• Task to complete
Your task is to reproduce exactly the lines that run from the beginning of the data through the line where "NbTe4 (C2/c), Cu" appears.

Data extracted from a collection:

.....

Simulation summary

zirconium(IV) telluride (ZrTe2) (R-3m), atomically thin sheet, 4L / MS-PBEl (remark: doubtful) / work function 4.85 eV
Ag1 F1 O1(010) surface (C2/m), 9.6 Å thick film / HISS (remark: doubtful: the cells may be in different spin or electronic states, so their differences needn't come from the stated change) / ionization potential 6.89 eV
FeCoPtNi (I-4m2), (100) surface, 3.7 Å film / HISS (remark: doubtful: it includes the strain energy of another functional's geometry) / surface energy 1.46 J/m²
IrNi (I41/amd), (001) surface, 9.3 Å film / r2SCAN+rVV10 / density of states within about 0.2 eV of the Fermi level 1.469 states/eV per atom
H2 Mn1 O5 Se1 (C2/c), V_H (q = 0) defect, calculated in a cell of 36 atoms / r²SCAN (remark: not the ground state) / mean outward shift of the defect site's first shell of neighbours 0.325 Å / largest shift of a host atom 0.429 Å
AgNCO (P21/m), Mg substituting for Ag, 1 in 8 / PET-MAD-S 1.6 (machine-learned potential) (remark: doubtful: it includes the strain energy of another functional's geometry) / substitution energy -2.85 eV
ordered In0.5Ga0.5As0.5Sb0.5 (Pmn21), Sb_As (q = 0) defect, calculated in a cell of 32 atoms / HSE / calculated gap between filled and empty levels 0.087 eV
ordered Sc0.2In0.8N(010) surface (Cm), 3.5 Å thick film / r2SCAN+D3(BJ)-ATM / ionization potential 4.81 eV
Hf1 Mg1 Pd1 Pt1(110) surface (F-43m), 11.4 Å thick film / r2SCAN+SOC / work function 4.12 eV
Ca3 In2 Mg2, film, in (001) orientation,, thickness t ≈ 10 Å (ordered-cell indices), Sr substitution at the outermost Ca sites / vdW-DF2 / density of states within about 0.2 eV of the Fermi level 0.726 states/eV per atom
Fe4 Mg1 Ti1 (F-43m), Ti_Mg (q = 0) defect, pure-element reservoirs, 24-atom supercell / r²SCAN (remark: doubtful) / defect formation energy -1.48 eV
In1 Pd2 Th2(100) surface (P4/mbm), 3.9 Å thick film / HSE / density of states within about 0.2 eV of the Fermi level 0.999 states/eV per atom
NbTe4 (C2/c), Cu substituting for Nb, 1 in 6 / r²SCAN / substitution energy 2.61 eV
SrLaRu2Ge2 (P4mm), Ba substituting for La, 1 in 4 / BEEF-vdW / substitution energy 0.66 eV
F16 La3 Na3 O2 Sr3 (P1), middle pair / HISS (remark: doubtful) / calculated widest gap near the Fermi level 4.938 eV
zinc-blende gallium monoarsenide (F-43m), substitutional vanadium on the Ga site, 1 in every 16 substituted / r²SCAN / net spin moment of the cell 2 μB / largest spin moment on one atom 1.948 μB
## amorphous InGaZnO4, Ga atom (bonded to 5 O; 3.26 Å from the defect) at interstitial H (charge -1; as H on metal; nearest metals Ga at 1.6 Å, Zn at 2.0 Å, Ga at 2.8 Å, In at 3.0 Å and Ga at 3.3 Å)
LAK on r2SCAN geometries results
remark: such values missed their lab check; a learned potential made the glass; usually not the lowest form at this charge; includes a lasting rearrangement of the glass
NQCC C_Q for Ga-71: 24.9 MHz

First-principles data

clean copper (111) surface, reaction Hf(NMe2)4 → Hf(NMe2)3* + NMe2* (Hf(NMe2)4 = tetrakis(dimethylamido)hafnium) at a full inhibitor layer of iodoethane (bound by EtI → C2H5* + I*; 2.7 per nm²), simulation cell cross-section 1.48 nm² by r²SCAN+rVV10 (remark: an unconfirmed saddle; the inhibitors move aside, over an unknown barrier) => Bader atomic charge of the Cu atom taking part in the reaction, at the transition state 0.21 e, Bader atomic charge of the Hf atom taking part in the reaction, at the transition state 2.33 e, Bader atomic charge of the N atom taking part in the reaction, at the transition state -1.15 e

Calculated properties

Calculations on an O atom (of a hydroxyl; neighbours Ga at 2.02 Å (which has 5 O), In at 2.28 Å (6 O), In at 2.33 Å (5 O); H at 0.983 Å; 0.98 Å from the defect) at interstitial H (charge +1; as a hydroxyl; nearest metals In at 2.5 Å, In at 2.7 Å, In at 2.7 Å, Ga at 2.7 Å and Ga at 2.8 Å) in amorphous InGaZnO4 (1 eV broadening, energy scale calibrated to ZnO's measured peak) with r2SCAN with half a core hole (remark: not checked against measurements; a learned potential made the glass) yield a peak absorption cross section at the oxygen K edge (1st peak out of 3) of 1.07 Mb, an O K-edge absorption cross section at the 2nd of 3 peaks of 1.07 Mb and an O K-edge XANES peak cross-section (peak 3 of 3) of 0.74 Mb.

First-principles data

Ti3VCrN5 (space group R3m) was studied in AM05, where its density of electronic states g(E) within roughly 0.2 eV on either side of the Fermi level equals 0.503 states/eV per atom, its spin polarization near EF equals 5.48 % and its largest atomic spin magnetic moment equals 2.037 μ_B.
Within DFT-PBEsol, La2Al2Pb3Ge (space group P3m1) is found to have an average volume per atom of 27.5 A^3/atom.
lithium iron dioxide (space group I4_1/amd) (parallel magnetic moments) was studied in MS0 (remark: doubtful), where its magnetic moment per atom equals 0.78 μ_B/atom.
MgSbSe3 (space group R-3) was studied in GLLB-SC, where its calculated lowest direct bandgap equals 2.177 eV.
Within PET-OMat-S (machine-learned potential), PdP2 (space group Pa-3) (on the lattice of NiP2) is found to have an arithmetic mean of the Voigt and Reuss shear moduli of 111.4 GPa, a VRH Young's modulus of 297.0 GPa, an elastic stiffness coefficient c11 of 513.7 GPa, an elastic stiffness coefficient c12 of 188.8 GPa, an elastic stiffness coefficient c44 of 86.15 GPa and a Poisson's ratio (Voigt–Reuss–Hill average) of 0.333.
Within r2SCAN+D3(BJ), CH7N7O4 (space group Pc) (ε_biax = +1.5% in the (001) plane, all other strains zero) is found to have a calculated bandgap energy of 2.77 eV.
V2CoNi2Si4 (space group P3m1) was studied in SCAN, where its magnetic moment per atom equals 0.17 μ_B/atom.
Within MACE-MPA-0 (machine-learned potential), InZrN2 (space group Fd-3m) is found to have a ΔHf of -0.51 eV atom⁻¹.
Within r2SCAN+rVV10, MnNiSeS3 (space group Cm) is found to have a magnetic moment per atom of 0.44 μ_B/atom.
ScSeS (space group P-1) was studied in WC (remark: doubtful: it includes the strain energy of another functional's geometry), where its ΔHf equals -1.55 eV atom⁻¹.
Within r2SCAN+rVV10, CO2 (space group Pbcn) (at 4.5 GPa) is found to have an average volume per atom of 11.1 A^3/atom. Experiment gives CO2 (Pa-3) at ambient pressure a volume of 14.82 Å³/atom (150 K, diffraction).
La3In4Ge2 (space group C2/m) (-1.5% (001) biaxial strain) was studied in DFT (r2SCAN), where its average volume per atom equals 27.2 A^3/atom.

With r²SCAN, we obtain for the 193Ir nuclear gamma resonance (NGR) spectrum of Sc₄IrPd₂Sn (#166) an isomer shift against Ir metal (Ir) of 2.28 mm/s.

Calculated properties

LAK on r²SCAN geometries gives a Zn atom (neighbours O at 1.94, 1.95, 1.97 and 2.05 Å; nearest metal Ga at 3.07 Å; 2.74 Å from the defect) at interstitial H (charge 0; as H on metal; nearest metals Zn at 1.8 Å, Zn at 2.7 Å, Ga at 3.0 Å, Ga at 3.3 Å and Ga at 3.3 Å) in amorphous InGaZnO4 (remark: a learned potential made the glass; this form is never the stable one in HSE06) a s-channel spin population in the atom's projector augmented-wave sphere of -0.001 electrons, a p-orbital spin population in the atom's PAW sphere of -0.002 electrons and a l = 2 spin population in the atom's PAW augmentation sphere of 0.001 electrons.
Computed values

* rhombohedral ScBi2AlO6 (R3), Cd replacing Bi (Cd_Bi) (site 1 of 2), with 25% cadmium: PBEsol a-axis lattice constant 5.483 Å, average bond length at the dopant site (6 nearest neighbors) 2.383 Å, lattice volume change on a per-atom basis -2.637 %
* triclinic GeSiSO3 (P1): r2SCAN ΔE_mix vs. I-4 GeSiO4 and I-4 GeSiS4 39.23 meV atom⁻¹
* TaNbMo2Al12 (Pmmm), W substituting for Mo, 1 in 4: PET-OMAD-S (machine-learned potential) ΔE_sub 0.50 eV
* tetragonal HfZrSe4 (I-4m2): PBEsol volume 25.4 Å3/atom
* monoclinic antimony sulfide (Sb2S3) (C2/m), Br replacing S (Br_S) (3-fold site), 1-in-18 replacement: PBE+D3(BJ) a-axis lattice constant 14.41 Å, cell length b 3.802 Å, unit-cell parameter c 8.780 Å, average bond length at the dopant site (3 nearest neighbors) 2.996 Å, lattice volume change on a per-atom basis 0.492 %
* rhombohedral Pb4S2SeTe (R3m), neutral missing Pb atom (v_Pb) (next to 6 S), vs. pure elements, 32 atoms/cell: optB88-vdW (remark: doubtful: it includes the strain energy of another functional's geometry) energy of formation 2.79 eV
* In3PAsSb (P3m1), (11-20) surface, 6.6 Å film: PBE+D3 (remark: doubtful: it includes the strain energy of another functional's geometry) specific surface energy 0.62 J/m2
* monoclinic KMnS2 (C2/c), (001) surface, 12.2 Å thick: PBE nearest-neighbor distance averaged over all atoms 2.451 Å, slab thickness between the outermost nuclei 11.47 Å, shortest nearest-neighbor distance 2.116 Å
* Zr2TiSe6 (C2/m), sheet, 1 layer: LDA (remark: doubtful: the gap is so narrow that the bands may be crossed or inverted) theoretical E_g 0.08 eV
* monoclinic GaAl4As3Sb2 (Cm), Mg replacing Al (Mg_Al) (site 4 of 4), 1-in-12 replacement: LAK theoretical largest gap near E_F 1.136 eV, theoretical HOMO-LUMO gap 0.000 eV
* monoclinic PbCd5Se2S3Te (Cm): HSE06@PBE theoretical E_g 1.34 eV
* Al4As3P (P-43m): PBEsol Vickers hardness predicted by an empirical model 6.203 GPa, polycrystalline P-wave velocity 6.199 km/s, transverse acoustic velocity v_T in polycrystalline form 3.477 km/s, θ_D from elastic constants 409.8 K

- CrTi2SiC4 (space group P3m1): PBEsol formation enthalpy 0.0 eV/atom
- Cu3CdZn2O6 (space group P3m1, no. 156): SevenNet-l3i5 (machine-learned potential) formation enthalpy -0.8 eV/atom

DFT results

| compound | symmetry | system | functional | remark | result |
|---|---|---|---|---|---|
| trigonal La₂Sc₃LuO₉ | P3m1, no. 156 | - | r²SCAN | - | atomic volume 13 Å^3/atom |
| cubic NiTaF₆ | Fm-3m, no. 225 | - | r²SCAN+rVV10 | - | calculated energy gap 0.0 eV |
| rhombohedral SrGeF | R-3m, no. 166 | +6.75% shear, axes [1-100] and [11-20] | GGA-PBEsol | - | mh* (harmonic average over directions) 0.804 m₀; strain energy Es 10.18 meV/atom; shear stress 2.380 GPa |
| monoclinic HfTiVSe₆ | Cm, no. 8 | uniaxially strained by +3% along [010], zero transverse strain | r²SCAN+D3(BJ) | - | ⟨dNN⟩ 2.550 Å; shortest Hf nearest-neighbour distance 2.616 Å; largest Hf–ligand distance in the first coordination shell 2.663 Å |
| tetragonal SbPSe | P4/nmm, no. 129 | - | HSE06+D3(BJ) | doubtful | DOS within ~0.2 eV of EF 0.359 states/eV per atom |
| rhombohedral InGa₅BN₇ | R3m, no. 160 | - | evGW0@r²SCAN | - | calculated energy gap 1.7 eV |
| FeSb2O6 | P-31m | - | r²SCAN | - | atomic volume 12 Å^3/atom |
| rhombohedral TlInF₆ | R-3, no. 148 | same cell size and shape as BiInF₆ | r²SCAN | - | incompressibility 11 GPa |
| KRbCd2Rh2Cl12 | C2 | - | r²SCAN | - | theoretical density 3.144 g/cm³; ⟨dNN⟩ 2.476 Å; unit-cell parameter a 15.52 Å; lattice parameter b 11.28 Å; c-axis length 6.514 Å; interaxial angle β in the conventional cell 114.7 deg |
| tetragonal Y₂Mn₃NiSi₄ | P-4m2, no. 115 | - | MGGAC | - | DOS within ~0.2 eV of EF 0.440 states/eV per atom; spin polarisation near the Fermi level -7.29 %; maximum site-projected spin moment 3.181 μB |
| monoclinic ordered Ga₀.₂₅Al₀.₇₅P₀.₅Sb₀.₅ | Cm, no. 8 | - | r²SCAN | - | calculated energy gap 0.8 eV |
| rhombohedral ordered Na₀.₈Li₀.₂I | R-3m, no. 166 | - | HSE | - | atomic volume 33 Å^3/atom |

{"formula": "Zn6Ti3SiGe2", "sg": "C2/m, monoclinic", "xc": "PET-MAD-S 1.6 (machine-learned potential)", "VRH shear modulus G [GPa]": 55.78, "Young's modulus E in the Hill approximation [GPa]": 142.5, "ω_max(Γ) of the simulation cell [cm-1]": 316.3, "enthalpy of mixing ΔH_mix from the P4/mmm end members TiZn2Si and TiZn2Ge [meV per atom]": 0.537, "Poisson's ratio ν_H in the Hill approximation": 0.277, "longitudinal wave speed c_L in a polycrystal [km/s]": 5.171}
{"formula": "Ba3SSe2", "sg": "C2/c, monoclinic", "xc": "PET-OMAD-S (machine-learned potential)", "VRH shear modulus G [GPa]": 21.50, "Young's modulus E in the Hill approximation [GPa]": 54.62, "Poisson's ratio ν_H in the Hill approximation": 0.270, "longitudinal wave speed c_L in a polycrystal [km/s]": 3.743, "transverse sound velocity v_t of the polycrystalline aggregate [km/s]": 2.099, "Debye temperature from elastic constants [K]": 214.4}
{"formula": "AgSr2LiP2", "sg": "P-6m2, hexagonal", "xc": "BEEF-vdW", "VRH shear modulus G [GPa]": 33.82, "Young's modulus E in the Hill approximation [GPa]": 82.06, "c11 [GPa]": 108.9, "c12 [GPa]": 34.56, "c13 [GPa]": 21.27}
{"formula": "PdKCsO2", "sg": "C2/m, monoclinic", "xc": "DFT (PBEsol)", "VRH shear modulus G [GPa]": 19.53, "Young's modulus E in the Hill approximation [GPa]": 52.09, "Poisson's ratio ν_H in the Hill approximation": 0.334, "longitudinal wave speed c_L in a polycrystal [km/s]": 3.690, "transverse sound velocity v_t of the polycrystalline aggregate [km/s]": 1.845}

CuBe2GaTe4 in I-42m, No. 121 / HSE06, of the electrons alone, at long wavelengths / birefringence 0.016 / refractive index 2.822
K2TiO3 (potassium metatitanate) in Cmcm, No. 63 / HSE06, of the electrons alone, at long wavelengths / birefringence 0.154 / refractive index 1.718
Cs2SnF6 (cesium hexafluorostannate(IV)) in P-3m1, No. 164 / r²SCAN, of the electrons alone, at long wavelengths / birefringence 0.021 / refractive index 1.501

.....

• Answer to the problem
Simulation summary

zirconium(IV) telluride (ZrTe2) (R-3m), atomically thin sheet, 4L / MS-PBEl (remark: doubtful) / work function 4.85 eV
Ag1 F1 O1(010) surface (C2/m), 9.6 Å thick film / HISS (remark: doubtful: the cells may be in different spin or electronic states, so their differences needn't come from the stated change) / ionization potential 6.89 eV
FeCoPtNi (I-4m2), (100) surface, 3.7 Å film / HISS (remark: doubtful: it includes the strain energy of another functional's geometry) / surface energy 1.46 J/m²
IrNi (I41/amd), (001) surface, 9.3 Å film / r2SCAN+rVV10 / density of states within about 0.2 eV of the Fermi level 1.469 states/eV per atom
H2 Mn1 O5 Se1 (C2/c), V_H (q = 0) defect, calculated in a cell of 36 atoms / r²SCAN (remark: not the ground state) / mean outward shift of the defect site's first shell of neighbours 0.325 Å / largest shift of a host atom 0.429 Å
AgNCO (P21/m), Mg substituting for Ag, 1 in 8 / PET-MAD-S 1.6 (machine-learned potential) (remark: doubtful: it includes the strain energy of another functional's geometry) / substitution energy -2.85 eV
ordered In0.5Ga0.5As0.5Sb0.5 (Pmn21), Sb_As (q = 0) defect, calculated in a cell of 32 atoms / HSE / calculated gap between filled and empty levels 0.087 eV
ordered Sc0.2In0.8N(010) surface (Cm), 3.5 Å thick film / r2SCAN+D3(BJ)-ATM / ionization potential 4.81 eV
Hf1 Mg1 Pd1 Pt1(110) surface (F-43m), 11.4 Å thick film / r2SCAN+SOC / work function 4.12 eV
Ca3 In2 Mg2, film, in (001) orientation,, thickness t ≈ 10 Å (ordered-cell indices), Sr substitution at the outermost Ca sites / vdW-DF2 / density of states within about 0.2 eV of the Fermi level 0.726 states/eV per atom
Fe4 Mg1 Ti1 (F-43m), Ti_Mg (q = 0) defect, pure-element reservoirs, 24-atom supercell / r²SCAN (remark: doubtful) / defect formation energy -1.48 eV
In1 Pd2 Th2(100) surface (P4/mbm), 3.9 Å thick film / HSE / density of states within about 0.2 eV of the Fermi level 0.999 states/eV per atom
NbTe4 (C2/c), Cu substituting for Nb, 1 in 6 / r²SCAN / substitution energy 2.61 eV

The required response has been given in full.